Sunday house we rented.
The bride and I, over the past Third of July, rented a Sunday House in Fredericksburg, Texas
. Sunday houses are tiny houses that farmers built so they would have a place to stay after traveling into town on Saturday for Sunday service (read here for details
). In Texas, this seems to have been prominently done by the Germans in Gillespie County, the county that hosts Fredericksburg. These houses are cute as kittens, yet amazingly efficient in the use (and perception) of space (those Germans...).
Here are some examples we happened across while wandering about town:
Our particular house had three rooms: a large bedroom (which included a sitting area), a kitchen/dining area, and a bathroom. An ample porch adorned the front of the house. The attic was unused in this particular house (we've heard locals describe the attics as "That's where the kids slept"). It's hard to tell, but we suspect the back of our house was added on later or, at the very least, is a finished out cooking porch.
Our Sunday house was comfy, relatively spacious, and had lots of storage.
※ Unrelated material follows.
"dopant_density_in_1e14_per_cm2": 1.69, "segregation_energy_eV": {"from the interior of Si": {"r2SCAN": -1.93, "HSE06": -1.9}, "from the interior of NiSi": {"r2SCAN": -3.27, "HSE06": -3.48}}, "electron_barrier_shift_eV": {"r2SCAN": 0.11, "HSE06": 0.14}, "lowest_site_at_the_interface": {"relaxed_in": "r2SCAN", "place": "the first atomic layer of NiSi", "sort": "in place of Si", "height_over_the_boundary_A": 0.5, "neighbours": "3 Si at 1.76 to 1.80 Å", "replaces_atom": 103, "moved_off_that_site_A": 0.9}, "partition_energy_eV": {"inside NiSi less inside Si": {"r2SCAN": 1.34, "HSE06": 1.58}}, "barriers_eV": {"r2SCAN": {"clean": {"for electrons": 0.51, "for holes": 0.27}, "doped": {"for electrons": 0.62, "for holes": 0.16}}, "HSE06": {"clean": {"for electrons": 0.69, "for holes": 0.46}, "doped": {"for electrons": 0.83, "for holes": 0.32}}}, "at_a_lower_density_in_r2SCAN": {"dopant_density_in_1e14_per_cm2": 0.84, "segregation_energy_eV": {"from the interior of Si": -2.13, "from the interior of NiSi": -3.35}, "electron_barrier_shift_eV": 0.06, "neighbours_at_the_interface": "3 Si at 1.76 to 1.79 Å"}, "over_all_sorts_of_site_in_r2SCAN": {"lowest_sort": {"at the interface": "as an interstitial", "inside Si": "as an interstitial", "inside NiSi": "in place of Ni"}, "segregation_energy_eV": {"from the interior of Si": -2.06, "from the interior of NiSi": -1.07}, "electron_barrier_shift_eV": -0.25}, "sites": [{"relaxed_in": "r2SCAN", "place": "the interior of Si", "sort": "in place of Si", "height_over_the_boundary_A": -15.7, "neighbours": "3 Si at 1.83 to 1.86 Å", "replaces_atom": 43, "moved_off_that_site_A": 0.5, "moment_muB": {"r2SCAN": 1.0}, "counts_as_the_interface": false, "energy_eV": {"r2SCAN": 1.93}}, {"relaxed_in": "r2SCAN", "place": "the interior of Si", "sort": "as an interstitial", "height_over_the_boundary_A": -15.6, "neighbours": "3 Si at 1.72 to 1.82 Å", "moment_muB": {"r2SCAN": 1.0}, "counts_as_the_interface": false, "energy_eV": {"r2SCAN": 1.76}}, {"relaxed_in": "r2SCAN", "place": "the interior of Si", "sort": "as an interstitial", "height_over_the_boundary_A": -15.3, "neighbours": "3 Si at 1.72 to 1.76 Å", "largest_move_of_another_atom_A": 0.7, "moment_muB": {"r2SCAN": 0.9}, "counts_as_the_interface": false, "energy_eV": {"r2SCAN": 1.72}, "raises_the_upper_ends_levels_against_the_lowers_by_eV": {"r2SCAN": 0.31}}, {"relaxed_in": "r2SCAN", "place": "the interior of Si", "sort": "in place of Si", "height_over_the_boundary_A": -15.3, "neighbours": "4 Si at 2.02 to 2.03 Å", "replaces_atom": 43, "counts_as_the_interface": false, "energy_eV": {"r2SCAN": 1.93, "HSE06": 1.9}, "raises_the_upper_ends_levels_against_the_lowers_by_eV": {"r2SCAN": 0.19}}, {"relaxed_in": "r2SCAN", "place": "the seventh atomic layer of Si", "sort": "in place of Si", "height_over_the_boundary_A": -8.5, "neighbours": "4 Si at 2.02 to 2.03 Å", "replaces_atom": 48, "counts_as_the_interface": false, "energy_eV": {"r2SCAN": 1.9}, "raises_the_upper_ends_levels_against_the_lowers_by_eV": {"r2SCAN": 0.2}}, {"relaxed_in": "r2SCAN", "place": "the third atomic layer of Si", "sort": "in place of Si", "height_over_the_boundary_A": -3.4, "neighbours": "3 Si at 1.80 to 1.84 Å", "replaces_atom": 79, "moved_off_that_site_A": 0.6, "largest_move_of_another_atom_A": 1.1, "counts_as_the_interface": true, "energy_eV": {"r2SCAN": 1.42, "HSE06": 1.26}, "electron_barrier_shift_eV": {"r2SCAN": -0.26, "HSE06": -0.3}}, {"relaxed_in": "r2SCAN", "place": "the first atomic layer of Si", "sort": "in place of Si", "height_over_the_boundary_A": -1.1, "neighbours": "3 Si at 1.77 to 1.82 Å", "replaces_atom": 81, "moved_off_that_site_A": 1.2, "counts_as_the_interface": true, "energy_eV": {"r2SCAN": 0.02, "HSE06": -0.02}, "electron_barrier_shift_eV": {"r2SCAN": 0.0, "HSE06": 0.0}}, {"relaxed_in": "r2SCAN", "place": "the interface", "sort": "as an interstitial", "height_over_the_boundary_A": 0.0, "neighbours": "4 Si at 1.84 to 1.92 Å", "largest_move_of_another_atom_A": 0.8, "counts_as_the_interface": true, "energy_eV": {"r2SCAN": -0.34, "HSE06": -0.55}, "electron_barrier_shift_eV": {"r2SCAN": -0.25, "HSE06": -0.31}}, {"relaxed_in": "r2SCAN", "place": "the interface", "sort": "in place of Ni", "height_over_the_boundary_A": 0.2, "neighbours": "3 Si at 1.76 to 1.78 Å", "replaces_atom": 87, "moved_off_that_site_A": 1.3, "counts_as_the_interface": true, "energy_eV": {"r2SCAN": -0.31}, "electron_barrier_shift_eV": {"r2SCAN": 0.08}}, {"relaxed_in": "r2SCAN", "place": "the first atomic layer of NiSi", "sort": "in place of Si", "height_over_the_boundary_A": 0.4, "neighbours": "3 Si at 1.83 to 1.86 Å and 1 Ni at 2.19 Å", "replaces_atom": 103, "largest_move_of_another_atom_A": 0.9, "counts_as_the_interface": true, "energy_eV": {"r2SCAN": 0.2}, "electron_barrier_shift_eV": {"r2SCAN": 0.01}}, {"relaxed_in": "r2SCAN", "place": "the first atomic layer of NiSi", "sort": "in place of Si", "height_over_the_boundary_A": 0.5, "neighbours": "3 Si at 1.76 to 1.80 Å", "replaces_atom": 103, "moved_off_that_site_A": 0.9, "counts_as_the_interface": true, "energy_eV": {"r2SCAN": 0.0, "HSE06": 0.0}, "electron_barrier_shift_eV": {"r2SCAN": 0.11, "HSE06": 0.14}}, {"relaxed_in": "r2SCAN", "place": "the first atomic layer of NiSi", "sort": "in place of Si", "height_over_the_boundary_A": 0.7, "neighbours": "3 Si at 1.81 to 1.97 Å and 1 Ni at 2.05 Å", "replaces_atom": 103, "moved_off_that_site_A": 0.5, "counts_as_the_interface": true, "energy_eV": {"r2SCAN": 0.09}, "electron_barrier_shift_eV": {"r2SCAN": 0.08}}, {"relaxed_in": "r2SCAN", "place": "the interior of NiSi", "sort": "in place of Si", "height_over_the_boundary_A": 8.1, "neighbours": "2 Si at 1.87 to 1.89 Å and 2 Ni at 1.96 to 2.22 Å", "replaces_atom": 135, "moved_off_that_site_A": 0.8, "counts_as_the_interface": false, "energy_eV": {"r2SCAN": 3.27, "HSE06": 3.48}}, {"relaxed_in": "r2SCAN", "place": "the interior of NiSi", "sort": "in place of Ni", "height_over_the_boundary_A": 8.1, "neighbours": "3 Si at 1.78 to 1.80 Å and 1 Ni at 1.98 Å", "replaces_atom": 131, "moved_off_that_site_A": 1.2, "counts_as_the_interface": false, "energy_eV": {"r2SCAN": 0.78}}, {"relaxed_in": "r2SCAN", "place": "the interior of NiSi", "sort": "in place of Ni", "height_over_the_boundary_A": 8.1, "neighbours": "3 Si at 1.77 to 1.80 Å and 1 Ni at 1.98 Å", "replaces_atom": 134, "moved_off_that_site_A": 1.2, "counts_as_the_interface": false, "energy_eV": {"r2SCAN": 0.73}}, {"relaxed_in": "r2SCAN", "place": "the interior of NiSi", "sort": "in place of Si", "height_over_the_boundary_A": 8.1, "neighbours": "2 Si at 1.83 to 1.84 Å and 3 Ni at 1.99 to 2.22 Å", "replaces_atom": 135, "moved_off_that_site_A": 1.0, "counts_as_the_interface": false, "energy_eV": {"r2SCAN": 3.28}}], "change_in_an_electrons_potential_energy": {"about": "In r²SCAN, with the dopant on that lowest site: the median over the other atoms in slices of 4 Å, against the deep atoms of Si.", "height_over_the_boundary_A": [-29, -26, -22, -18, -14, -10, -6, -2, 2, 6, 10, 14, 16], "eV": [0.0, 0.0, 0.0, 0.0, 0.0, 0.0, 0.0, 0.03, -0.02, -0.08, -0.11, -0.11, -0.11]}, "structures": {"about": "Cartesian positions in Å, both relaxed in r²SCAN. The doped one has the lowest site at the interface, and began from PET-MAD's relaxed structure. Atoms count from 1.", "cell": [[7.6993, 0.0, 0.0], [0.0, 7.6993, 0.0], [0.0, 0.0, 59.3897]], "boundary_z": 36.74, "held_atoms": [1, 2, 9, 10, 17, 18, 25, 26, 33, 34, 35, 36, 37, 38, 39, 40, 147, 148, 149, 150, 151, 152, 153, 154, 171, 172, 173, 174, 175, 176, 177, 178], "clean": ["Si 3.556 3.858 7.799", "Si 3.904 5.784 9.083", "Si 5.825 1.932 10.444", "Si 5.786 3.856 11.804", "Si 0.011 0.006 13.166", "Si 0.012 1.930 14.528", "Si 1.937 5.778 15.891", "Si 1.935 0.003 17.253", "Si 3.557 0.009 7.796", "Si 3.905 1.933 9.083", "Si 5.825 5.782 10.444", "Si 5.786 0.007 11.805", "Si 0.011 3.855 13.166", "Si 0.012 5.779 14.528", "Si 1.937 1.929 15.890", "Si 1.935 3.853 17.253", "Si 7.407 3.858 7.796", "Si 0.055 5.782 9.083", "Si 1.975 1.932 10.444", "Si 1.937 3.856 11.805", "Si 3.861 0.006 13.166", "Si 3.862 1.930 14.528", "Si 5.786 5.778 15.890", "Si 5.784 0.003 17.253", "Si 7.406 0.008 7.799", "Si 0.055 1.934 9.083", "Si 1.975 5.782 10.444", "Si 1.936 0.007 11.805", "Si 3.861 3.855 13.166", "Si 3.862 5.780 14.528", "Si 5.786 1.929 15.891", "Si 5.784 3.853 17.253", "H 2.082 3.857 7.602", "H 4.118 3.859 6.424", "H 2.084 0.009 7.591", "H 4.127 0.008 6.425", "H 0.279 3.859 6.425", "H 5.935 3.858 7.588", "H 5.932 0.008 7.600", "H 0.270 0.008 6.425", "Si 3.859 3.852 18.615", "Si 3.857 5.776 19.977", "Si 5.782 1.925 21.340", "Si 5.781 3.850 22.701", "Si 0.006 -0.002 24.063", "Si 0.001 1.922 25.426", "Si 1.928 5.769 26.794", "Si 1.928 0.003 28.147", "Si 3.855 3.844 29.509", "Si 3.859 0.002 18.615", "Si 3.858 1.926 19.977", "Si 5.782 5.775 21.338", "Si 5.780 -0.001 22.702", "Si 0.005 3.848 24.064", "Si 0.007 5.772 25.425", "Si 1.929 1.922 26.781", "Si 1.926 3.838 28.152", "Si 3.848 -0.007 29.513", "Si 0.009 3.852 18.615", "Si 0.008 5.776 19.977", "Si 1.932 1.925 21.338", "Si 1.931 3.848 22.702", "Si 3.855 -0.002 24.064", "Si 3.857 1.923 25.425", "Si 5.779 5.772 26.781", "Si 5.776 7.688 28.152", "Si -0.002 3.842 29.513", "Si 0.010 0.002 18.615", "Si 0.008 1.926 19.977", "Si 1.932 5.774 21.340", "Si 1.931 0.001 22.701", "Si 3.856 3.848 24.063", "Si 3.851 5.772 25.426", "Si 5.778 1.919 26.794", "Si 5.778 3.852 28.147", "Si 0.005 -0.005 29.509", "Si 3.829 5.765 30.875", "Si 5.771 1.904 32.279", "Si 5.777 3.892 33.576", "Si 0.016 0.007 34.948", "Si 7.343 1.905 36.366", "Si 3.870 1.921 30.871", "Si 5.776 5.771 32.189", "Si 5.762 7.633 33.616", "Si 7.671 3.826 34.983", "Si 0.278 5.784 36.328", "Ni 5.711 1.511 38.063", "Ni 5.641 5.404 40.013", "Ni 7.067 2.993 39.952", "Ni 7.149 6.713 38.418", "Si 4.907 7.123 38.496", "Si 7.265 0.743 39.878", "Si 0.269 5.192 39.936", "Si 5.413 3.681 38.493", "Ni 5.702 1.501 41.604", "Ni 5.645 5.414 43.167", "Ni 7.077 2.988 43.218", "Ni 7.123 6.811 41.546", "Si 4.842 7.041 41.595", "Si 7.313 0.703 43.198", "Si 0.212 5.178 43.202", "Si 5.453 3.766 41.587", "Si 5.757 5.413 37.058", "Si 7.679 1.916 30.875", "Si 1.922 5.754 32.279", "Si 1.927 0.042 33.577", "Si 3.866 3.857 34.947", "Si 3.494 5.755 36.365", "Si 0.021 5.770 30.871", "Si 1.927 1.921 32.189", "Si 1.912 3.784 33.616", "Si 3.821 7.676 34.983", "Si 4.127 1.934 36.328", "Ni 1.861 5.361 38.063", "Ni 1.791 1.555 40.013", "Ni 3.217 6.843 39.952", "Ni 3.299 2.863 38.418", "Si 1.058 3.274 38.496", "Si 3.416 4.592 39.878", "Si 4.119 1.342 39.936", "Si 1.563 7.531 38.493", "Ni 1.852 5.351 41.604", "Ni 1.795 1.564 43.167", "Ni 3.227 6.838 43.218", "Ni 3.274 2.961 41.546", "Si 0.992 3.191 41.595", "Si 3.464 4.552 43.198", "Si 4.061 1.329 43.202", "Si 1.604 7.615 41.587", "Si 1.907 1.563 37.058", "Ni 1.836 5.368 44.813", "Ni 1.794 1.559 46.457", "Ni 3.224 6.838 46.417", "Ni 3.272 2.939 44.824", "Si 1.011 3.174 44.820", "Si 3.465 4.565 46.432", "Si 4.068 1.321 46.430", "Si 1.603 7.654 44.816", "Ni 1.843 5.353 48.039", "Ni 1.795 1.554 49.633", "Ni 3.222 6.834 49.646", "Ni 3.274 2.944 48.051", "Si 0.991 3.185 48.040", "Si 3.461 4.565 49.681", "Si 4.069 1.315 49.676", "Si 1.602 7.620 48.042", "Ni 1.846 5.352 51.273", "Ni 1.801 1.547 52.890", "Ni 3.231 6.826 52.890", "Ni 3.276 2.932 51.273", "Si 1.002 3.167 51.273", "Si 3.466 4.553 52.890", "Si 4.075 1.312 52.890", "Si 1.611 7.626 51.273", "Ni 5.685 1.518 44.813", "Ni 5.644 5.409 46.457", "Ni 7.074 2.988 46.417", "Ni 7.122 6.789 44.824", "Si 4.860 7.024 44.820", "Si 7.315 0.715 46.432", "Si 0.219 5.170 46.430", "Si 5.453 3.804 44.816", "Ni 5.693 1.503 48.039", "Ni 5.645 5.404 49.633", "Ni 7.072 2.984 49.646", "Ni 7.124 6.794 48.051", "Si 4.840 7.035 48.040", "Si 7.311 0.716 49.681", "Si 0.220 5.164 49.676", "Si 5.452 3.770 48.042", "Ni 5.695 1.502 51.273", "Ni 5.651 5.397 52.890", "Ni 7.080 2.977 52.890", "Ni 7.125 6.782 51.273", "Si 4.851 7.017 51.273", "Si 7.315 0.703 52.890", "Si 0.225 5.162 52.890", "Si 5.460 3.776 51.273"], "doped": ["Si 3.556 3.858 7.856", "Si 3.904 5.784 9.140", "Si 5.822 1.929 10.501", "Si 5.772 3.853 11.862", "Si -0.006 -0.001 13.225", "Si -0.014 1.923 14.587", "Si 1.908 5.769 15.950", "Si 1.898 -0.007 17.312", "Si 3.557 0.009 7.854", "Si 3.905 1.933 9.140", "Si 5.821 5.778 10.501", "Si 5.772 0.003 11.862", "Si -0.006 3.849 13.224", "Si -0.013 5.772 14.587", "Si 1.908 1.919 15.949", "Si 1.898 3.842 17.313", "Si 7.407 3.858 7.853", "Si 0.055 5.782 9.141", "Si 1.972 1.929 10.501", "Si 1.923 3.852 11.862", "Si 3.844 -0.001 13.224", "Si 3.836 1.923 14.587", "Si 5.757 5.769 15.950", "Si 5.747 -0.007 17.312", "Si 7.406 0.008 7.856", "Si 0.055 1.934 9.140", "Si 1.972 5.778 10.502", "Si 1.922 0.003 11.862", "Si 3.844 3.849 13.225", "Si 3.836 5.772 14.587", "Si 5.757 1.919 15.950", "Si 5.747 3.843 17.313", "H 2.082 3.857 7.659", "H 4.118 3.859 6.482", "H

How big was it? 240 square feet!!! At first the bride didn't believe it, but after measuring a couple more times, the house's dimensions--12 feet wide by 20 feet long--became clear.
I think the house was helped in large part by the tall ceilings, light colors, and the simplicity of the layout with just a few rooms. But wow-wow-wow!
The main part of the house was 12-feet by 12-feet, large enough to hold a king-sized bed and a sitting area. The kitchen was 8-feet by 8-feet, large enough to hold a full kitchen and a four-seat table pushed up against a window. The bathroom, 4-feet by 8-feet, was large enough to hold a shower, a toilet, and a good sized sink and counter. As mentioned earlier, the shower could have been bigger, but it all somehow worked.
So what does this have to do with R.M. Schindler's log cabin?
We've been talking for awhile now about getting a cabin up in the hills somewhere in the northern New Mexico/southern Colorado area. This would be a retirement thing where, during the brutal summers in Austin, assuming we stay in Austin, we'd have the ability to pick up and head to the cooler climes for a few months. With our more recent fascination with Schindler, we're now talking about building Schindler's log cabin, a project he designed in 1917-1918 while he was in Chicago.
One of the concerns we've had is the cabin's size: 540 square feet. But at more than twice the size of the Sunday house we stayed in, it should be ample room! Similar to the Sunday house, Schindler's cabin has three rooms (really it only has two rooms, with one divided by something like a pony-wall). This is all on the 10- to 15-year planning horizon, but it's kinda fun to start thinking about it now.